Beale’s Cut, located near the intersection of the Golden State (5) and Antelope Valley (14) Freeways, was at one time a 90-foot deep man-made slit carved though a mountain. It greatly aided travel to and from the San Fernando Valley from the mid-1800’s until being bypassed in 1910 by the newly constructed Newhall Tunnel, which was subsequently replaced by Sierra Highway in 1938.

Keaton returned to Beale’s Cut in 1925 while filming Seven Chances. In this film, Buster plays a man who has to be married by seven o’clock or lose his fortune. He fails to find a bride by taking “seven chances” at proposing directly, and in desperation, places an ad in the paper to find a wife. A mob of women in wedding dresses pursue Buster throughout the remainder of the film, briefly chasing him through the cut.

(Beale’s Cut has been used as a movie location many times in the past, most notably in Stagecoach (1939), starring John Wayne, and in a lost Tom Mix film called Three Jumps Ahead (1923), where he appears to jump the expanse on a horse!)

Charlie Chaplin in "The Pilgrim" outside of the Saugus Train Station.

In 1923, Charlie Chaplin – playing an escaped prisoner disguised as a preacher – filmed part of The Pilgrim a few miles up the road from Beale’s Cut at the Saugus Train Station. At that time, the station was located on Railroad Street across from the present site of the Saugus Café. Since then it has been relocated three miles south to the Heritage Junction Historical Park in Newhall. This park sits next to the William S. Hart Regional Park, which contains the home and ranch of the former silent cowboy star.

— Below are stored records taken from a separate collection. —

crystal & symmetry & system & theory & remark & result \\
\hline
K3NaW2O8 & C2/c & holes & r²SCAN with spin–orbit coupling & The holes are so heavy that they may hop rather than move in bands, which the calculation assumes & Seebeck coefficient S at T = 600 K and doping concentration 1e+18 cm⁻³ 868 μV K⁻¹; Seebeck coefficient S at T = 600 K and doping concentration 1e+19 cm⁻³ 670 μV K⁻¹; Seebeck coefficient S at T = 600 K and doping concentration 1e+20 cm⁻³ 471 μV K⁻¹; Seebeck coefficient S at T = 600 K and doping concentration 1e+21 cm⁻³ 272 μV K⁻¹ \\
trigonal LaAlIrO₆ & P-31c, No. 163 & at a temperature of 300 K & r²SCAN & - & phononic part of the thermal conductivity for heat flow along the crystallographic a axis 5.1 W/(m·K); lattice thermal conductivity along [010] 5.1 W/(m·K); lattice thermal conductivity along the c axis 4.2 W/(m·K) \\
monoclinic GaAl₂CrS₆ & C2/c, No. 15 & at a temperature of 300 K & r²SCAN & - & a-axis lattice thermal conductivity of a single 100 nm grain 2.2 W/(m·K); phonon thermal conductivity in the b direction inside one 100 nm grain 2.3 W/(m·K); lattice contribution to the thermal conductivity along c within one grain of size 100 nm 3.2 W/(m·K) \\
monoclinic IrO₂F & Cc, No. 9 & at a temperature of 600 K & r²SCAN & - & third-order force as a percentage of the second-order force for classical thermal displacements 22; % of heat-carrying phonon scattering from 4ph processes 8; tunnelling contribution as a percentage of thermal conductivity 3 \\
ZnAuF5 & P-1 & - & r²SCAN & without LO-TO splitting & maximum zone-center phonon frequency (no LO-TO splitting) 588 cm⁻¹ \\
orthorhombic Cs₂LiVS₄ & Fddd, No. 70 & - & r²SCAN+rVV10 & - & mean on-site interatomic force constant (IFC) for Cs 28 N/m; mean on-site interatomic force constant (IFC) for Li 59 N/m; mean on-site interatomic force constant (IFC) for V 416 N/m; mean on-site interatomic force constant (IFC) for S 126 N/m \\
monoclinic Ag₂As₃ & C2/m, No. 12 & n-type carriers & r²SCAN with spin–orbit coupling & The undoped crystal's own electrons and holes change the coefficient by 10 μV/K or more up to 10¹⁹ per cm³ at 600 K and up to 10¹⁹ at 900 K, and the second set's often at heavier doping and lower temperature too. Those values hang on the gap, and on giving electrons and holes the same relaxation time. r2SCAN usually makes a gap too narrow. HSE06 gives these bands a gap of 0.75 eV & Seebeck coefficient S at T = 900 K and doping concentration 1e+18 cm⁻³ -153 μV K⁻¹; Seebeck coefficient S at T = 900 K and doping concentration 1e+19 cm⁻³ -219 μV K⁻¹; Seebeck coefficient S at T = 900 K and doping concentration 1e+20 cm⁻³ -216 μV K⁻¹; Seebeck coefficient S at T = 900 K and doping concentration 1e+21 cm⁻³ -71 μV K⁻¹ \\
BaCaSi & Pnma & - & HSE06 with spin–orbit coupling & - & intrinsic charge-carrier density (ni, 600 K) 1.1e+17 cm^-3; intrinsic charge-carrier density (ni, 900 K) 2e+18 cm^-3 \\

Ironically, Hart was the subject of a western parody that Keaton filmed in 1922 called The Frozen North. Buster was angry at Hart for publicly condemning his friend Fatty Arbuckle during Arbuckle’s well-publicized scandal, which was brought on by the death of an actress at a party. In The Frozen North, Keaton pokes fun at the tough, melodramatic character that Hart most-often portrayed in his films. Hart apparently didn’t find the portrayal funny, and refused to speak to Keaton for two years.

(The station was also seen in Suddenly (1954), starring Frank Sinatra, and The Grifters (1989), starring John Cusack, Annette Benning, and Angelica Huston.)

The Saugus Train Station today.

While not involving Chaplin directly, part of the film Chaplin (1991), starring Robert Downey, Jr., was filmed in nearby Fillmore; and Mary Pickford and D.W. Griffith, two of Chaplin’s United Artists partners, made the silent film Ramona at nearby Rancho Camulos in 1910.

The magicians are no longer with us – Keaton died in 1966, and Chaplin in 1977 – but at Beale’s Cut and the Saugus Train Station, we can still stand where some of their magic was made.